> [Work to be completed]:
Using the trtorchc commit text, answer these short questions:
(a) What is the number of the pull request being merged?
(b) What does the option --disable-tf32 prevent?
(c) Which device type is the default for --device-type?

> [Study text]:
[Start of section]

Merge pull request #540 from NVIDIA/fallback_trtorchc

narendasan · web-flow · commit 7861ab386d5e · 2021-08-05T18:25:21.000-06:00
feat: Support fallback options in trtorchc
diff --git a/cpp/trtorchc/README.md b/cpp/trtorchc/README.md
@@ -36,15 +36,22 @@ trtorchc [input_file_path] [output_file_path]
       --allow-gpu-fallback              (Only used when targeting DLA
                                         (device-type)) Lets engine run layers on
                                         GPU if they are not supported on DLA
+
+      --allow-torch-fallback            Enable layers to run in torch
+                                        if they are not supported in TensorRT
+
       --disable-tf32                    Prevent Float32 layers from using the
                                         TF32 data format
       -p[precision...],
       --enabled-precison=[precision...] (Repeatable) Enabling an operating
                                         precision for kernels to use when
-                                        building the engine (Int8 requires a
-                                        calibration-cache argument) [ float |
+                                        building the engine [ float |
                                         float32 | f32 | half | float16 | f16 |
                                         int8 | i8 ] (default: float)
+
+      --ffo,
+      --forced-fallback-ops             List of operators in the graph that
+                                        should be forced to fallback to Pytorch for execution
       -d[type], --device-type=[type]    The type of device the engine should be
                                         built for [ gpu | dla ] (default: gpu)

[End of section]

> [Provided material]:
[Start of section]

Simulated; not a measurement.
{"formula": "Y5AuIn4", "space_group": "P4/mmm", "property": "electric field gradients and quadrupole couplings", "method": {"name": "r²SCAN", "program": "dft", "known_error": "In our tests on 74 crystals, none a known magnet or with a U, 83 quadrupole couplings lay typically 10% from the measured ones, but small ones can be far off, and in four salts with nearly degenerate d orbitals Fe's Mössbauer splittings were mostly 1.6 to 3 times too large."}, "notes": ["The gradients are for atoms at rest. Vzz is the tensor's principal value of largest size. A coupling is the size of eQVzz/h, for the isotope's tabulated quadrupole moment Q (Stone, IAEA, INDC(NDS)-0833, 2021). A site's number counts its element's sites in the structure's order. The gradients are calculated with harder PAW data than usual, which can change the gradients at elements other than Au by about a tenth.", "Spin–orbit coupling is left out, which can move the gradients at and beside Au and In. In our tests it moved some heavy elements' by next to nothing, and Bi's in Bi₂Se₃ by over half.", "The gradients are those of the magnetic state, whose order, uneven filling of the orbitals or slight distortion can give a site a gradient or an asymmetry that the structure's symmetry forbids. Where it makes a site's atoms differ, the largest is given. An NQR line leaves out the hyperfine field of that order, which would split it."], "caution": "The crystal's structure or ground state is in some doubt; see the notes after the results.", "values": {"sites": {"Y1": {"Vzz_1e21_V_per_m2": 0.5, "asymmetry": 0.0}, "Y2": {"Vzz_1e21_V_per_m2": 0.26, "asymmetry": 0.0}, "Y3": {"Vzz_1e21_V_per_m2": 0.8, "asymmetry": 0.0}, "In1": {"Vzz_1e21_V_per_m2": -10.4, "asymmetry": 0.0, "isotope": "115In", "quadrupole_coupling_size_MHz": 195, "highest_NQR_line_MHz": 32.4}, "In2": {"Vzz_1e21_V_per_m2": -9.74, "asymmetry": 0.0, "isotope": "115In", "quadrupole_coupling_size_MHz": 182, "highest_NQR_line_MHz": 30.3}}}, "structure": {"cell": {"a": 3.557, "c": 20.431}, "sites": [["Y", "1a", 0, 0, 0], ["Y", "2g", 0, 0, 0.2064], ["Y", "2g", 0, 0, 0.4125], ["Au", "1d", 0.5, 0.5, 0.5], ["In", "2h", 0.5, 0.5, 0.1035], ["In", "2h", 0.5, 0.5, 0.3098]], "relaxed_in": "r²SCAN", "starting_structure": "a calculated one from the Alexandria database"}, "ground_state": {"method": "r²SCAN", "program": "dft", "energy_above_hull_meV_per_atom": 27, "magnetic_order": "ferrimagnetic", "kind_of_order_is_decided_in_this_method": false}, "notes_on_the_results": {"notes": ["By Löwdin's projections, Au's d orbitals hold 9.59 electrons, and dxy + dx²−y² − (dxz + dyz)/2 − dz² is −0.01, with z along the axis of Vzz. These counts move charge from anions to cations, so they compare only between sites with like neighbours, and to about 0.03 electron. A positive imbalance makes Vzz more positive, but uneven p orbitals, which aren't counted, often outweigh it.", "At Y1, Y2, Y3, In1 and In2, a coarser mesh of k-points may change the gradient by up to a quarter, or by 0.04 × 10²¹ V/m² where it is small.", "The remaining notes are on the crystal's structure and ground state.", "The magnetic order is undecided, since the lowest states are too close to rank with confidence. DFT often gives a metal weak moments that the real one lacks, so this one's may not be real."]}, "run_times": {"this_property": ["r²SCAN single point with electric field gradients, 2 runs (10 atoms, spin-polarised, 800 eV cutoff): 2.6 min (784 k-points) and 3.0 min (1,536 k-points) on 16 vCPUs (AMD EPYC).", "r²SCAN single point (10 atoms, 392 k-points, spin-polarised): 61 s on 16 vCPUs (AMD EPYC).", "Together these used 1.8 vCPU-hours."]}}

[End of section]

> [Result]:
(a) 540
(b) Float32 layers from using the TF32 data format
(c) gpu